» **Work instruction**: With the line that contains "CeNi2Si2 (I4/mmm), relaxed in r2SCAN+rVV10" as the final line, return every line from the start of the data below exactly.

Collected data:
Relaxed structures: CeNi2Si2

One point defect at a time was put into CeNi2Si2: Si vacancy; Ce-on-Ni antisite; Ce vacancy. The perfect cell has 25 atoms. Its lattice was held, and the atoms relaxed.

CeNi2Si2 (I4/mmm), relaxed in r2SCAN (our DFT code):
{"group": "I4/mmm", "cell": {"a": 4.017, "c": 9.47}, "sites": [["Ce", "2a", 0, 0, 0], ["Ni", "4d", 0, 0.5, 0.25], ["Si", "4e", 0, 0, 0.371]]}

CeNi2Si2 (I4/mmm), relaxed in SG4 (VASP):
{"group": "I4/mmm", "cell": {"a": 3.987, "c": 9.424}, "sites": [["Ce", "2a", 0, 0, 0], ["Ni", "4d", 0, 0.5, 0.25], ["Si", "4e", 0, 0, 0.3724]]}

CeNi2Si2 (I4/mmm), relaxed in r2SCAN+rVV10 (our DFT code):
{"group": "I4/mmm", "cell": {"a": 4.005, "c": 9.448}, "sites": [["Ce", "2a", 0, 0, 0], ["Ni", "4d", 0, 0.5, 0.25], ["Si", "4e", 0, 0, 0.3712]]}

A neutral Si vacancy in CeNi2Si2 (I4/mmm), 25-atom cell, relaxed in r2SCAN (our DFT code):
{"group": "I4", "cell": {"a": 8.982, "c": 9.47}, "sites": [["Ce", "2a", 0, 0, 0.1905], ["Ce", "8c", 0.0973, 0.7087, 0.7042], ["Ni", "4b", 0, 0.5, 0.4474], ["Ni", "8c", 0.1028, 0.1949, 0.447], ["Ni", "8c", 0.1119, 0.2265, 0.9622], ["Si", "2a", 0, 0, 0.5673], ["Si", "8c", 0.0914, 0.702, 0.3241], ["Si", "8c", 0.1013, 0.6984, 0.0673]]}

A neutral Si vacancy in CeNi2Si2 (I4/mmm), 25-atom cell, relaxed in PBEsol (our DFT code):
{"group": "I4", "cell": {"a": 8.918, "c": 9.433}, "sites": [["Ce", "2a", 0, 0, 0.1968], ["Ce", "8c", 0.0979, 0.7069, 0.7025], ["Ni", "4b", 0, 0.5, 0.4506], ["Ni", "8c", 0.101, 0.2005, 0.9514], ["Ni", "8c", 0.1013, 0.2021, 0.4489], ["Si", "2a", 0, 0, 0.5623], ["Si", "8c", 0.0984, 0.6997, 0.0719], ["Si", "8c", 0.0992, 0.6995, 0.3283]]}

A neutral Si vacancy in CeNi2Si2 (I4/mmm), 25-atom cell, relaxed in SG4 (VASP):
{"group": "I4", "cell": {"a": 8.914, "c": 9.424}, "sites": [["Ce", "2a", 0, 0, 0.1978], ["Ce", "8c", 0.0981, 0.7062, 0.7021], ["Ni", "4b", 0, 0.5, 0.4507], ["Ni", "8c", 0.1002, 0.1989, 0.9507], ["Ni", "8c", 0.101, 0.2023, 0.4491], ["Si", "2a", 0, 0, 0.5633], ["Si", "8c", 0.0984, 0.6998, 0.0725], ["Si", "8c", 0.0997, 0.6994, 0.328]]}

A neutral Si vacancy in CeNi2Si2 (I4/mmm), 25-atom cell, relaxed in r2SCAN+rVV10 (our DFT code):
{"group": "I4", "cell": {"a": 8.954, "c": 9.448}, "sites": [["Ce", "2a", 0, 0, 0.1931], ["Ce", "8c", 0.0974, 0.7083, 0.7036], ["Ni", "4b", 0, 0.5, 0.4489], ["Ni", "8c", 0.1026, 0.1981, 0.4477], ["Ni", "8c", 0.1075, 0.2161, 0.9576], ["Si", "2a", 0, 0, 0.5644], ["Si", "8c", 0.0944, 0.7009, 0.3259], ["Si", "8c", 0.1, 0.6989, 0.0693]]}

A neutral Ce-on-Ni antisite in CeNi2Si2 (I4/mmm), 25-atom cell, relaxed in r2SCAN (our DFT code):
{"group": "I-4", "cell": {"a": 8.982, "c": 9.47}, "sites": [["Ce", "2b", 0, 0, 0.5], ["Ce", "2d", 0, 0.5, 0.75], ["Ce", "8g", 0.0929, 0.6917, 0.9973], ["Ni", "2c", 0, 0.5, 0.25], ["Ni", "8g", 0.0878, 0.2014, 0.2449], ["Ni", "8g", 0.0979, 0.1982, 0.756], ["Si", "4e", 0, 0, 0.1259], ["Si", "8g", 0.1053, 0.7021, 0.3641], ["Si", "8g", 0.1177, 0.7301, 0.6125]]}

A neutral Ce-on-Ni antisite in CeNi2Si2 (I4/mmm), 25-atom cell, relaxed in PBEsol (our DFT code):
{"group": "I-4", "cell": {"a": 8.918, "c": 9.433}, "sites": [["Ce", "2b", 0, 0, 0.5], ["Ce", "2d", 0, 0.5, 0.75], ["Ce", "8g", 0.0927, 0.6911, 0.9958], ["Ni", "2c", 0, 0.5, 0.25], ["Ni", "8g", 0.0877, 0.2015, 0.2441], ["Ni", "8g", 0.0976, 0.1983, 0.7556], ["Si", "4e", 0, 0, 0.1251], ["Si", "8g", 0.1048, 0.702, 0.3651], ["Si", "8g", 0.1182, 0.7304, 0.6129]]}

A neutral Ce-on-Ni antisite in CeNi2Si2 (I4/mmm), 25-atom cell, relaxed in SG4 (VASP):
{"group": "I-4", "cell": {"a": 8.914, "c": 9.424}, "sites": [["Ce", "2b", 0, 0, 0.5], ["Ce", "2d", 0, 0.5, 0.75], ["Ce", "8g", 0.0928, 0.6914, 0.9965], ["Ni", "2c", 0, 0.5, 0.25], ["Ni", "8g", 0.0892, 0.201, 0.2441], ["Ni", "8g", 0.0975, 0.1987, 0.7555], ["Si", "4e", 0, 0, 0.1247], ["Si", "8g", 0.1042, 0.7022, 0.3651], ["Si", "8g", 0.1175, 0.7297, 0.6119]]}

A neutral Ce-on-Ni antisite in CeNi2Si2 (I4/mmm), 25-atom cell, relaxed in r2SCAN+rVV10 (our DFT code):
{"group": "I-4", "cell": {"a": 8.954, "c": 9.448}, "sites": [["Ce", "2b", 0, 0, 0.5], ["Ce", "2d", 0, 0.5, 0.75], ["Ce", "8g", 0.0928, 0.6914, 0.9969], ["Ni", "2c", 0, 0.5, 0.25], ["Ni", "8g", 0.088, 0.2014, 0.2447], ["Ni", "8g", 0.098, 0.1982, 0.756], ["Si", "4e", 0, 0, 0.1257], ["Si", "8g", 0.1051, 0.7021, 0.3643], ["Si", "8g", 0.1178, 0.7302, 0.6125]]}

A neutral Ce vacancy in CeNi2Si2 (I4/mmm), 25-atom cell, relaxed in r2SCAN (our DFT code):
{"group": "I4/m", "cell": {"a": 8.982, "c": 9.47}, "sites": [["Ce", "8h", 0.0981, 0.6982, 0.5], ["Ni", "4d", 0, 0.5, 0.25], ["Ni", "16i", 0.1017, 0.2029, 0.2518], ["Si", "4e", 0, 0, 0.3706], ["Si", "16i", 0.0985, 0.7044, 0.13]]}

A neutral Ce vacancy in CeNi2Si2 (I4/mmm), 25-atom cell, relaxed in PBEsol (our DFT code):
{"group": "I4/m", "cell": {"a": 8.918, "c": 9.433}, "sites": [["Ce", "8h", 0.0974, 0.6984, 0.5], ["Ni", "4d", 0, 0.5, 0.25], ["Ni", "16i", 0.1019, 0.2029, 0.2522], ["Si", "4e", 0, 0, 0.3712], ["Si", "16i", 0.0982, 0.7048, 0.1292]]}

A neutral Ce vacancy in CeNi2Si2 (I4/mmm), 25-atom cell, relaxed in SG4 (VASP):
{"group": "I4/m", "cell": {"a": 8.914, "c": 9.424}, "sites": [["Ce", "8h", 0.0976, 0.6985, 0.5], ["Ni", "4d", 0, 0.5, 0.25], ["Ni", "16i", 0.1017, 0.2025, 0.2519], ["Si", "4e", 0, 0, 0.3719], ["Si", "16i", 0.0984, 0.7044, 0.1287]]}

A neutral Ce vacancy in CeNi2Si2 (I4/mmm), 25-atom cell, relaxed in r2SCAN+rVV10 (our DFT code):
{"group": "I4/m", "cell": {"a": 8.954, "c": 9.448}, "sites": [["Ce", "8h", 0.0979, 0.6982, 0.5], ["Ni", "4d", 0, 0.5, 0.25], ["Ni", "16i", 0.1018, 0.203, 0.2521], ["Si", "4e", 0, 0, 0.3707], ["Si", "16i", 0.0983, 0.7049, 0.1297]]}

» **Response to the exercise**:
Relaxed structures: CeNi2Si2

One point defect at a time was put into CeNi2Si2: Si vacancy; Ce-on-Ni antisite; Ce vacancy. The perfect cell has 25 atoms. Its lattice was held, and the atoms relaxed.

CeNi2Si2 (I4/mmm), relaxed in r2SCAN (our DFT code):
{"group": "I4/mmm", "cell": {"a": 4.017, "c": 9.47}, "sites": [["Ce", "2a", 0, 0, 0], ["Ni", "4d", 0, 0.5, 0.25], ["Si", "4e", 0, 0, 0.371]]}

CeNi2Si2 (I4/mmm), relaxed in SG4 (VASP):
{"group": "I4/mmm", "cell": {"a": 3.987, "c": 9.424}, "sites": [["Ce", "2a", 0, 0, 0], ["Ni", "4d", 0, 0.5, 0.25], ["Si", "4e", 0, 0, 0.3724]]}

CeNi2Si2 (I4/mmm), relaxed in r2SCAN+rVV10 (our DFT code):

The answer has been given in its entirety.